Use content as proof of work, not promotion. There’s a long stretch where the idea exists but the product doesn’t. So Elan and Kiki documented their journey: factory tours, brand concepts, quitting their jobs. People followed because they were watching a company take shape, not because they were being sold to. By the time the product launched, demand already existed.

Get close to customers before you scale away from them. Sourmilk first sold directly through limited, pre-scheduled drops around New York. The model not only got product into people’s hands quickly, it also built in-person interaction and recognition. Now, when Sourmilk shows up on shelves, it’s a brand people already know.

Protect velocity, even if it means pausing growth. “We think it’s more important to be a high-velocity, high-demand product in a few stores than a mediocre one in a hundred,” Elan says. Especially with perishable products, low velocity creates immediate problems. More doors only help if the product is already moving.

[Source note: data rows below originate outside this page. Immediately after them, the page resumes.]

Estimates, from a fitted model

# ML-estimated Young's modulus E [gigapascals]; ML-estimated formation enthalpy [eV/atom]; ML-estimated thermal conductivity [W m⁻¹ K⁻¹]; ML-estimated volume per atom [Å³ per atom]
Nb-Ti-Fe compound NbTiFe is 180, -0.20, 15, 15.11
InP0.28Sb0.72 is 61, -0.19, 5.0, 31.5
Li-Ru compound Li0.1Ru0.9 is 370, 0.03, 54, 13.53
Mn-Ta compound Mn7Ta6 is 260, -0.16, 14, 14.13
WS1.9Se0.1 is 100, -0.88, 70, 17.92
titanium vanadium carbide (Ti0.51V0.49C) is 480, -0.77, 32, 9.73
barium lead tin oxide (Ba0.99Pb0.01SnO3) is 250, -2.57, 9, 13.88
Ti0.9Al0.1N is 450, -1.75, 34, 9.57
Y-Gd compound Y0.95Gd0.05 is 61, -0.08, 10, 33.0
F0.8Fe5.688Ga0.632W0.88 (Pm-3m, #221) is 210, -0.26, 8, 12.21
EuGe2Ir2 is 140, -0.76, 15, 18.23
Ti-Sn compound Ti0.88Sn0.12 is 130, -0.21, 6.4, 17.75
Ge6As is 100, 0.02, 3.7, 22.0
lanthanum holmium tantalum oxide (LaHo2TaO7) (Cmcm, #63) is 210, -3.73, 1.1, 13.71
Ba5Si3Sn3S17 is 43, -1.43, 0.8, 26.7
Ti0.67Hf0.33N is 440, -1.84, 43, 10.34
zirconium(I) fluoride (I4/mmm, #139) is 120, -2.38, 6.3, 15.66
TiZnFe2Sb2 is 130, -0.31, 6.3, 17.51
Ti0.06V0.94C is 440, -0.54, 29, 9.39
TiAlB is 320, -0.73, 44, 12.04
tantalum vanadium carbide (Ta0.94V0.06C) is 513, -0.72, 35, 10.95
Ta-Os-Fe-Al compound Ta0.33Os0.11Fe0.11Al0.45 is 270, -0.42, 6.9, 15.09
Fe3.7Ge0.3N0.86 is 170, -0.08, 7.7, 10.96
niobium gallium antimonide (NbGaSb) is 190, -0.41, 15, 18.86
Ti0.3Hf0.7N is 420, -1.90, 43, 11.07
Rb2Sm4Se3S4 is 62, -2.16, 1.5, 29.1
Mg-Rh compound Mg7Rh6 is 140, -0.43, 90, 15.42
LiOs2 (Fd-3m) is 220, 0.12, 26, 14.63
Ti-Ta compound Ti0.96Ta0.04 is 120, -0.01, 17, 17.64
cobalt iron silicide (Co1.7Fe1.3Si) is 230, -0.37, 42, 11.23
TlP3S5 is 25, -0.31, 1.2, 23.6
Hf4ZrC4N is 450, -1.30, 33, 12.54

Bi$_3$Ag$_2$Mn$_{10}$As in #123
functional: ML-r2SCAN+rVV10
G: 25.8 GPa

Ni$_3$Fe$_4$B$_3$(10$\bar{1}$0) in #186
functional: ML-r2SCAN
work function Φ: 4.63 eV

Mg$_2$Y$_3$La$_3$B$_2$N$_8$ in #166
functional: ML-r2SCAN
G: 83 GPa

amorphous Si$_{0.59}$Pb$_{0.41}$O$_{1.59}$
functional: ML-r2SCAN
remark: a learned potential made the glass
static dielectric constant: 10.1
# Machine-learning estimates for real and hypothetical materials (not calculations)

| Formula | Method | Remark | Valence band offset (first layer relative to the second layer) [eV] |
|---|---|---|---|
| Mg$_{0.5}$Hg$_{0.5}$Se/Cd$_{0.9375}$Hg$_{0.0625}$Se, strained to GaSb (110) | ML-HSE06 with spin–orbit coupling | this method failed a lab check | -0.1 |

ML estimates for known or invented materials (not calculations):

compound; space group; method; predicted band gap [eV]
Nb3CaN; Cmcm, orthorhombic; ML-HSE06; 0.00
FeCuC; P3m1, trigonal; ML-r²SCAN; 0.00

* cubic scandium silver bismuth sulfide Sc5Ag2Bi5S16 [F-43m, no. 216]: ML-r2SCAN shifted to the HSE06 gap + SOC predicted absorption onset energy minus bandgap 0.175 eV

Market insight Functional food is shifting from novelty to routine. As health claims get easier to ignore, habits are what keep products in rotation.

It’s a culture thing

Can you finish these five sentences?

If not, the product probably isn’t ready.

1. The Habit Anchor
People already ______ every day. Our product fits that moment by ______.
If you can’t name a real, repeated behavior in the first blank, you’re still early or guessing.

2. The Effort Audit
To use our product, someone has to remember to ______ and do ______ differently.
If it’s easy for you to fill this out, adoption might not be as easy as you think.

3. The Shelf Sentence
This is for people who want to ______, so they can ______.
If this takes more than one sentence to explain out loud, it won’t be easy to understand.

4. The Replacement Test
If our product disappeared tomorrow, people would ______ instead.
If the answer is “nothing” or “go back to normal,” a habit hasn’t formed.

5. The Repeat Trigger
People buy this again because it helps them ______ without having to ______.
If you can’t finish this cleanly, you’re relying on novelty, not function.